Create assignments that require students to observe the natural world, people, or groups of people. Then have them report back what they learned and experienced. This can be an individual writing assignment, an ongoing learning journal, a follow-up real-time chat with you as the instructor, or a contribution to an asynchronous online discussion. These can add a rich and practical element to courses in many subject areas. Don’t be too quick to suggest that it doesn’t work for your content area. Almost everything we teach has implications in the physical world. Find those implications and use them to help the students make meaningful connections.

5. Service Learning

Service learning integrates meaningful community service into a curriculum, and adds substantive reflection and debriefing. How can students use what they are learning in the course to serve someone in a small or simple way? It doesn’t need to be a commitment that takes hours or days. It might even be micro-acts. How could you add 5-minute service learning activities that relate to what you are teaching? This adds engagement, leverages the human connection, and models how this content can help you love the neighbors (literal and figurative) in this world.

6. Show and Tell from the Offline World

I mentioned this onet in #2, but have students make analogies and connections between what they are learning and what they see in the physical world around them. This drives their thinking to higher levels (analysis, evaluation, even creation), and it makes for fun and interesting sharing in the online discussions. The students are forced to think deeply about what they are learning, and their examples can help others in the class better understand concepts.

7. Experiments

This is done in some online science classes by actually including a lab-in-a-box or kitchen science experiments. However, it can work in almost any content area. What are social, personal, or physical experiments they could try to better understand a concept or to learn something new? I’ve successfully used what I call life experiments for some time. I have students test out a concept or idea by creating some sort of relevant social experiment, reporting their findings, and reflecting on what they can learn from the findings. This works very well for social science classes, but with a little creativity, you can come up with wonderfully engaging life experiments for almost any class. Some of these can even be designed as games they try to play with someone or a group.
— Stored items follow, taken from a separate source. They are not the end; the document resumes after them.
Computed values

PBEsol (partly with r²SCAN force constants) + T-matrix and Boltzmann transport predicts that a P atom occupying an Al lattice site (P_Al) in sapphire (Al2O3) (1 × 10²⁰ neutral defects per cubic centimeter) (remark: the same calculation in r2SCAN missed its lab check) has an average inverse relaxation time for phonon-defect scattering at 2 THz (mass term only) of 0.0018 ns⁻¹, an average inverse relaxation time for phonon-defect scattering at 3 THz (mass term only) of 0.010 ns⁻¹, an average inverse relaxation time for phonon-defect scattering at 4 THz (mass term only) of 0.037 ns⁻¹, an average inverse relaxation time for phonon-defect scattering at 6 THz (mass term only) of 0.35 ns⁻¹, an average inverse relaxation time for phonon-defect scattering at 8 THz (mass term only) of 2.0 ns⁻¹ and an average inverse relaxation time for phonon-defect scattering at 12 THz (mass term only) of 2.6 ns⁻¹.
r²SCAN+rVV10 with HSE06 band edges predicts that an Y atom occupying a Sb lattice site (Y_Sb) in orthorhombic Sb2Se3 [Pnma, orthorhombic] (Wyckoff position 4c, coordinated by 6 Se at an average distance of 2.95 Å, most favourable growth conditions, Δμ_Y = -4.77 eV and Δμ_Sb = 0 eV relative to the elemental phases) (remark: not checked against measurements) has an E_f(q = +2, EF = E_VBM) of -0.28 eV, an E_f(q = +1, EF = E_VBM) of 0.28 eV, an E_f(q = 0, EF = E_VBM) of 0.26 eV, an E_f(q = -1, EF = E_VBM) of 1.86 eV, an E_f(q = -2, EF = E_VBM) of 2.84 eV and a midgap formation energy of 0.26 eV.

Computed values

compound, space group, case, functional, result
Pd2PtSi2, No. 127, -, LDA (VWN), average DOS within approximately ±0.2 eV of the Fermi level 0.194 states/eV per atom
AgIrCaBaN, No. 74, +1% isotropic strain within the (001) plane, BEEF-vdW, average DOS within approximately ±0.2 eV of the Fermi level 0.441 states/eV per atom; E_strain 2.481 meV per atom; average in-plane stress (tensile positive) 1.711 GPa
Sb2B3P4As, No. 160, -, r²SCAN+D3(BJ), average DOS within approximately ±0.2 eV of the Fermi level 0.258 states/eV per atom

8. Images and Video Footage

Each learner in an online class may come from a different physical location, so why not leverage that diversity in the class? Have students capture relevant pictures and video footage from their unique world, connecting that with specific lessons and concepts that are being learned. Over time, the students collectively generate a rich repository of visual and multimedia content for the class.

9. Peer Feedback

Build into assignments the requirement to run their work or ideas past one or more people in the physical world. They don’t need to find someone to carefully edit their work, maybe just give five minutes of time to talk through a few of the ideas and share their impression.

10. Connect Offline

Sometimes you have online students who are local, or students in the class who live close to one another. A quick meeting at a coffee shop, library or the school can be a rich enhancement. Or, in the absence of this, you can use any number of synchronous tools with video to add a visual and real-time element to a course. Phone chats work as well. These are not entirely offline, but they do add some of the affordances of communication in physical spaces. Also, encourage students who live near one another to try one or two study sessions. In my experience, this adds a wonderfully personal element to their online learning experience.

What do you think? Are you ready to integrate the offline world into your online class? Consider trying a few of these and see how they work. It will help to conduct your own short survey or questionnaire to get feedback on how students experience these physical enhancements. Or, having students keep a learning journal will give you keen insights into how the offline design features are impacting the student experience.